Although in our new world of no-integrity-everything-is-corruptible maybe Trump will order it nationalized so it can do nothing but mine Bitcoin.
 
There are plenty of people who have earned a fortune trading crypto, but it is largely a vehicle to lose money. If you really want to invest in crypto - wait for the next big drop and then buy and hold. It's being juiced right now by MAGA and it will drop once reality sets in regarding the (lack of) possibility of a USD digital currency.

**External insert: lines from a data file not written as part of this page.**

Simulation summary

At the optB86b-vdW level, 2L-SnSe2 (antiparallel, AbC AcB → AbC BaC sliding) (compressive normal stress of 8 GPa across the layers, letters run bottom to top, capital letters denote anions) (remark: not checked against measurements; sensitive to the choice of valence shells) shows a line energy of a shear domain wall in the Frenkel-Kontorova model of 1.534 eV/nm, an energy per unit length of a tensile strain soliton (FK model) of 2.486 eV/nm and a tensile domain wall width (Frenkel-Kontorova model) of 2.47 nm.
According to HSE06 (partly with r2SCAN force constants) + T-matrix and Boltzmann transport, hafnium at the indium position in InAs (indium arsenide) (net charge +1 per defect, number density 1 x 10^20/cm^3, scattering by free charge carriers excluded) (remark: the same calculation in r2SCAN missed its lab check on dopants that give free carriers) has a mode-averaged phonon scattering rate at 0.5 THz due solely to defect-induced mass disorder of 0.019 ns⁻¹, a mode-averaged phonon scattering rate at 1 THz due solely to defect-induced mass disorder of 0.69 ns⁻¹, a mode-averaged phonon scattering rate at 1.5 THz due solely to defect-induced mass disorder of 16 ns⁻¹ and a mode-averaged phonon scattering rate at 2 THz due solely to defect-induced mass disorder of 7.8 ns⁻¹.
At the DFT-PBEsol level, monoclinic (P21/c) ZrO2 with Ca on 6.25% of the cation sites and compensating vacancies on 3.12% of the O sites (stress-free, one quasi-random Zr30Ca2O62 cell) shows an average clamped static dielectric constant of 20.1, a lowest principal low-frequency permittivity at constant strain, electronic plus ionic of 17.2, a middle eigenvalue of the static dielectric tensor at fixed strain of 20.9 and a highest principal static k value at fixed strain of 22.2.
At the r2SCAN+rVV10 level, one Ne atom in methylated silica glass (SiCOH) with three Si atoms for every two methyl groups (simulation cell Si27C18O45H54) (lowest-energy interstitial site of one cell, centre 2.35 Å from the nearest pristine host atom, shortest contact with the host Ne···H 2.49 Å) (remark: not checked against measurements; the glass is a bond-switching model) shows a ΔE_sol (free gas → dissolved state, negative if exothermic) of -0.12 eV and a ZPE correction to the solution energy of 0.01 eV.
According to r2SCAN+rVV10//rev-vdW-DF2, N(CH3)3 adsorbed on θ-CuAl2(001) with Al termination (remark: the same calculation in rev-vdW-DF2 missed its lab check on binding energies) has a ΔG of adsorption at 200 °C and a pressure of 10 Pa, harmonic adsorbate model of 0.22 eV, a ΔG of adsorption at 300 °C and a pressure of 10 Pa, harmonic adsorbate model of 0.47 eV and a ΔG of adsorption at 400 °C and a pressure of 10 Pa, harmonic adsorbate model of 0.72 eV.
At the B2GP-PLYP-D3(BJ)//ωB97X-D3(BJ) level, the gas-phase dissociative electron attachment e⁻ + MgH → Mg + H⁻ (remark: not checked against measurements) shows a 0 K thermochemical limit for the reaction of 0.72 eV.
At the RPBE//rev-vdW-DF2 level, Al(N(CH3)2)Cl* → AlCl* + N(CH3)2* on the Al-terminated Al3Ti(110) surface (remark: this method puts whole depositions too far uphill) shows a ΔEr (each adsorbed species calculated separately) of 0.37 eV.
According to rev-vdW-DF2, CF2 on unpassivated, bare W(110) (molecularly adsorbed at 0.88 per nm²) (remark: the same calculation in r2SCAN+rVV10 missed its lab check; at best metastable, as a reacted form is lower in r2SCAN+rVV10) has an adsorbate binding energy Eb (more negative = stronger binding) of -2.50 eV.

Another poster who pretends to understand Bitcoin but clearly does not. If you dont know what the halving cycle is and how it contributes to why the price rises every 4-5 years then you have no clue. Every 4 years the mining reward halves, and every cycle there is usually a price spike around 8-14 months post-halving, just look at the chart for yourself. It literally makes no difference who would have won the presidential election, Bitcoin is indifferent to MAGA, indifferent to politics, all of it. Its a monetary system governed by math not by people. Its designed to be deflationary, and moves opposite to the inflationary design of modern central banking practices.
 
There are always greater fools, until there aren't.
Does greater fool theory apply to institutions who are at the top of the food chain in global finance? Honestly I dont care if you do buy or dont buy, not my business, but I find it funny people who think everyone else is a fool and they're the real geniuses for sitting on the sidelines as Bitcoin outperforms other major asset classes over and over again.
 
Also Bitcoin isn't a currency, it can be but this isn't how its being applied to the real world. It's basically a new form of collateral, and its application is to re-collaterialize the financial system, mainly the broken offshore dollar market.
 
To be honest, I do wish I bought 10 bitcoins roughly 10 years ago. If I did, I think I would pull out all my money right now (which would be roughly $1 million as of today) and invest the money by more traditional means.
Except, you’d be a bit-bro and you’d be convinced your “success” means you are smarter than all others and you’d be able to time the market and turn that million into $5 million.
 
I wonder how quantum computing will affect crypto. I was listening to NPR a week or so ago and I'll mess up the numbers, but Google said something like their quantum computer solved a math problem in minutes that would take traditional computers longer than the universe has existed.
There are quantum computing safe encryption algorithms that they will have to switch to.

That is true throughout our systems.